Please list every different number that is written in digits in the post about limiting DB connections, giving each one once, in order of first appearance.
[Opening Selected excerpt section]
How to limit DB Connections in massive scale Java App - java

I have a Java app with more than 100 servers. Currently each server opens up connections to 7 database schemas in a relational databases (logging, this, that, the other). All schemas connect to the same DB cluster, but its all effectively one database instance.
The server managed connection pools open up a handfull of connections (1 - 5) on each database schema per instance, then double that on a redundant pool. So each server open up a minimum of 30 database connections and can grow to a maximum of several hundred per server, and again, there are more than 100 servers.
All in all, the minimum number of database connections used are 3000, and this can grow to ludricous.
Obviously this is just plain wrong. The database cluster can only effeciently handle X concurrent requests and any number of requests > X introduces unnecessary contention and slows the whole lot down. (X is unknown, but it is way smaller than the 3000 minimum concurrent connections).
I want to lower the total connections used by implementing the following strategy:
Connect to one schema only (Application-X), have 6 connections per pool maximum.
Write a layer above the pool that will switch to the schema I want. The getConnection(forSchema) function will take a parameter for the target schema (eg. logging), will get a connection that could last be pointing to any schema, and issue a schema switch SQL statement (set search_path to 'target_schema').
Please do not comment on whether this approach is right or wrong. Because 'it depends' needs to be considered, such comments will not add value.
My question is whether there is a DB pool implementation out there that already does this - allows me to have one set of connections and automatically places me at the right schema, or better yet - tracks whether a pooled connection is available for your target schema before making a decision to go ahead and switch the schema (saves a DB round trip).
I would also like to hear from anyone else who has a similar issue (real-world experience) if you solved it in a different way.
[Closing Selected excerpt section]
[Opening Information shown section]
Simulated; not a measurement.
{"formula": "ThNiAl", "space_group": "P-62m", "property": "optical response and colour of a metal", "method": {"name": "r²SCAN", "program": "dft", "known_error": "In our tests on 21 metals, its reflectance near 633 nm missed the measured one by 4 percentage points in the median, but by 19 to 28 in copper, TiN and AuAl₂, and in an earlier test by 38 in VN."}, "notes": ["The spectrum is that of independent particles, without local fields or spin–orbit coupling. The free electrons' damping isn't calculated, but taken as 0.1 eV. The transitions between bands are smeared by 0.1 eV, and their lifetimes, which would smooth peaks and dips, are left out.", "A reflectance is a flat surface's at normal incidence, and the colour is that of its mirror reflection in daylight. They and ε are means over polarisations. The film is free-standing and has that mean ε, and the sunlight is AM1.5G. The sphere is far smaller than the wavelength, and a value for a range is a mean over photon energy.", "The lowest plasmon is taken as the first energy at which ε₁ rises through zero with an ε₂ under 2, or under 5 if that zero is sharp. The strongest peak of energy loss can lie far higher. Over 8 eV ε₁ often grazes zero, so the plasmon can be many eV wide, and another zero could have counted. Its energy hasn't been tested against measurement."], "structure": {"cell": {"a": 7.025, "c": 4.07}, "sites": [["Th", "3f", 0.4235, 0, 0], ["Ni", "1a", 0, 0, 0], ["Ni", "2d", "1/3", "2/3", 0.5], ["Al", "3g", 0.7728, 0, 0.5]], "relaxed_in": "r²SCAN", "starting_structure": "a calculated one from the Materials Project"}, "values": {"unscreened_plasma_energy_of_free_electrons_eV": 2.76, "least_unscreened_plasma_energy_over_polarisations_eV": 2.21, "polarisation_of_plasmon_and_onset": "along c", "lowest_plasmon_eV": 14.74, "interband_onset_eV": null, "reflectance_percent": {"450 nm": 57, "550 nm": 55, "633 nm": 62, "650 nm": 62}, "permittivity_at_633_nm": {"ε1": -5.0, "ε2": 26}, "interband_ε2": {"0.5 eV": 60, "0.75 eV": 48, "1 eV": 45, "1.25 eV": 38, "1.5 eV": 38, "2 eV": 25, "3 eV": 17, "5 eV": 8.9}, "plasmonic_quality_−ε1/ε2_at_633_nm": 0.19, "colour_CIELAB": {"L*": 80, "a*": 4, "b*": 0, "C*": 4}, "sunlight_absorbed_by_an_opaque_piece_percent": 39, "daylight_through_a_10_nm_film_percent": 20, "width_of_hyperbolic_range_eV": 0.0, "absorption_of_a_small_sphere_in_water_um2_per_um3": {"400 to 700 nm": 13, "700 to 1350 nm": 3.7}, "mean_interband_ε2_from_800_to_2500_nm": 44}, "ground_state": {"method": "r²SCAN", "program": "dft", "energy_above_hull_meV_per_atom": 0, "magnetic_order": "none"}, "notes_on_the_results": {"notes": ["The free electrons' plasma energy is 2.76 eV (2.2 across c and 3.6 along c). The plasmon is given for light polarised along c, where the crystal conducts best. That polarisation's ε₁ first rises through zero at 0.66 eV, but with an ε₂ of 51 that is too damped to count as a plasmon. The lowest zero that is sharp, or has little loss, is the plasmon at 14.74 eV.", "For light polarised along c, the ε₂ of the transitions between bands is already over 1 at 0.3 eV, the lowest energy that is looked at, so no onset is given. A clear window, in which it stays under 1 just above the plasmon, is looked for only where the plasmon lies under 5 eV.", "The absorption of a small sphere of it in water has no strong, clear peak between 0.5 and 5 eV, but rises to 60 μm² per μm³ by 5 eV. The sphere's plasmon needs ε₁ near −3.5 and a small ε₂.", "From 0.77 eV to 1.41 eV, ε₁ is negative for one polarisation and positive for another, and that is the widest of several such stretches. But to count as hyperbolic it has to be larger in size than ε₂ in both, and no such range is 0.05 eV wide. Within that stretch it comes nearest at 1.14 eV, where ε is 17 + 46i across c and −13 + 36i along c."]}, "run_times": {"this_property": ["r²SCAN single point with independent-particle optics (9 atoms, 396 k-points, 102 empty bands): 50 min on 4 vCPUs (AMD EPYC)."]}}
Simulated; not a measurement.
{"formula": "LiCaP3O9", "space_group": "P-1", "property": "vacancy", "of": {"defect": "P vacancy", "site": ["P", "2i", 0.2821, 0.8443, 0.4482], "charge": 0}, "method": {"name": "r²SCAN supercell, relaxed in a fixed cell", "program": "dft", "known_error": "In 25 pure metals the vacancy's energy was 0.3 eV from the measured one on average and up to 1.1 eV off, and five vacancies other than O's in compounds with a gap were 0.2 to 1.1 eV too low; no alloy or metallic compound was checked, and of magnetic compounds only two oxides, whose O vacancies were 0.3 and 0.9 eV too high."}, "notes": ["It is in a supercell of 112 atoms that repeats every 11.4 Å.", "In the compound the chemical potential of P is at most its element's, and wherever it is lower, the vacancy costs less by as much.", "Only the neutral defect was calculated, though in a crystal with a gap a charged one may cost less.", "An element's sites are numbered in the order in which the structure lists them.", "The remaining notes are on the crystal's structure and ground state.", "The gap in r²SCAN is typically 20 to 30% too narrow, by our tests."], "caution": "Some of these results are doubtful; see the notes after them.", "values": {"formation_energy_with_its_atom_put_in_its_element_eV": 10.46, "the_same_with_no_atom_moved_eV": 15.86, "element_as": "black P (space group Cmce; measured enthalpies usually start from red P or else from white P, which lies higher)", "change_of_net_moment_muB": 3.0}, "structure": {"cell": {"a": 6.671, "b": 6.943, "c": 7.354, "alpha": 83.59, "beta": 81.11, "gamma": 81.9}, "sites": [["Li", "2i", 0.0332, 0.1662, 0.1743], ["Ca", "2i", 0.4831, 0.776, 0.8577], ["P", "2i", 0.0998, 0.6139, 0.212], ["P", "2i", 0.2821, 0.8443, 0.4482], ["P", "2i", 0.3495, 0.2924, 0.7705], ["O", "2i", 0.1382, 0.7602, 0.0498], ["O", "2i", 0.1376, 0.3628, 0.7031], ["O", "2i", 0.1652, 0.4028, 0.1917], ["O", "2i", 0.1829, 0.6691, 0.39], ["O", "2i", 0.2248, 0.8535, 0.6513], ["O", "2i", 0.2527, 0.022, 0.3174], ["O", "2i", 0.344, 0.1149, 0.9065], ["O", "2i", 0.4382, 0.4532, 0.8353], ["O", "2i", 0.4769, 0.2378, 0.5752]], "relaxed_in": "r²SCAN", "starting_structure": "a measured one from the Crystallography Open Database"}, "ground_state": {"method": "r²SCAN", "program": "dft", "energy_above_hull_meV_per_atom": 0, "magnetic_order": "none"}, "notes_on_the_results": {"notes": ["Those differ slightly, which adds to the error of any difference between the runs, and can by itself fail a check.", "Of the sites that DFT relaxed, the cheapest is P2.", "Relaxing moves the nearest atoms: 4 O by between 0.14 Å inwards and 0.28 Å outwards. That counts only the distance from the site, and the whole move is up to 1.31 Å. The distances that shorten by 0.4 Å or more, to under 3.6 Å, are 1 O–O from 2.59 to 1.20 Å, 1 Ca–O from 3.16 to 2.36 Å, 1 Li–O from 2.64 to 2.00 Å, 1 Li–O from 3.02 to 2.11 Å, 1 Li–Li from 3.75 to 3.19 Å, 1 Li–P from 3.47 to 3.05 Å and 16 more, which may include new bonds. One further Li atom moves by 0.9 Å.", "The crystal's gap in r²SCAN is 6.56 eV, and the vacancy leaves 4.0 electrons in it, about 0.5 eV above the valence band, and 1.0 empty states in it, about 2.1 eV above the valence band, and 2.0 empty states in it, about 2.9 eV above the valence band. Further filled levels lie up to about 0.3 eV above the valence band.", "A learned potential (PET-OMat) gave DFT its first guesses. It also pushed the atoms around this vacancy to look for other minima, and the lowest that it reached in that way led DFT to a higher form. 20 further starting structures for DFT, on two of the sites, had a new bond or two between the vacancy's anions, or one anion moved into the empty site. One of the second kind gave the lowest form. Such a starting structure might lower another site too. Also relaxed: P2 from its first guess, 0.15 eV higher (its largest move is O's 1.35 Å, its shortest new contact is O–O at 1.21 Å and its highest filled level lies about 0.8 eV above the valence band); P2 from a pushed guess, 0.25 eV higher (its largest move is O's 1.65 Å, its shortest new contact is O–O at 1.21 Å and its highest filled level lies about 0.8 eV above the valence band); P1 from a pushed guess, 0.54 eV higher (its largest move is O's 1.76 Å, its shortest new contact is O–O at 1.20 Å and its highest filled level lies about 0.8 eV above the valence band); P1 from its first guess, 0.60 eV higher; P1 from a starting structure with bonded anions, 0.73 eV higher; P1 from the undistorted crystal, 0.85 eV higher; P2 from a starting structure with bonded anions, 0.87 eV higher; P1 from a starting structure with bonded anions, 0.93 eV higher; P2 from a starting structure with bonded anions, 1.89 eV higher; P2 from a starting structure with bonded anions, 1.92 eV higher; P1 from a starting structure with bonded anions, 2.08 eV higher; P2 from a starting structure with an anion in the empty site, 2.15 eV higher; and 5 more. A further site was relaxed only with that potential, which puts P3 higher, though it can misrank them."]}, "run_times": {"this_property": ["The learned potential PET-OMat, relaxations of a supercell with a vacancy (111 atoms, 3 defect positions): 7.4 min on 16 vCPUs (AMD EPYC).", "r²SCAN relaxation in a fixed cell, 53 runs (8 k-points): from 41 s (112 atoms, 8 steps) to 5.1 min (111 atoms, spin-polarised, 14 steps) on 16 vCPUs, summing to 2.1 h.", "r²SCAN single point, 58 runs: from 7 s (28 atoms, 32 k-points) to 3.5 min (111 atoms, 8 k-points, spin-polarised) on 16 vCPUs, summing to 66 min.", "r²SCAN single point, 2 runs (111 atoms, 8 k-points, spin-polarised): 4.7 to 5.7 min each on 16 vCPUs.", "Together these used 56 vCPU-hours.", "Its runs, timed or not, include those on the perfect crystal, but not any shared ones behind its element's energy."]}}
[Closing Information shown section]
> **Answer area**
100, 7, 1, 5, 30, 3000, 6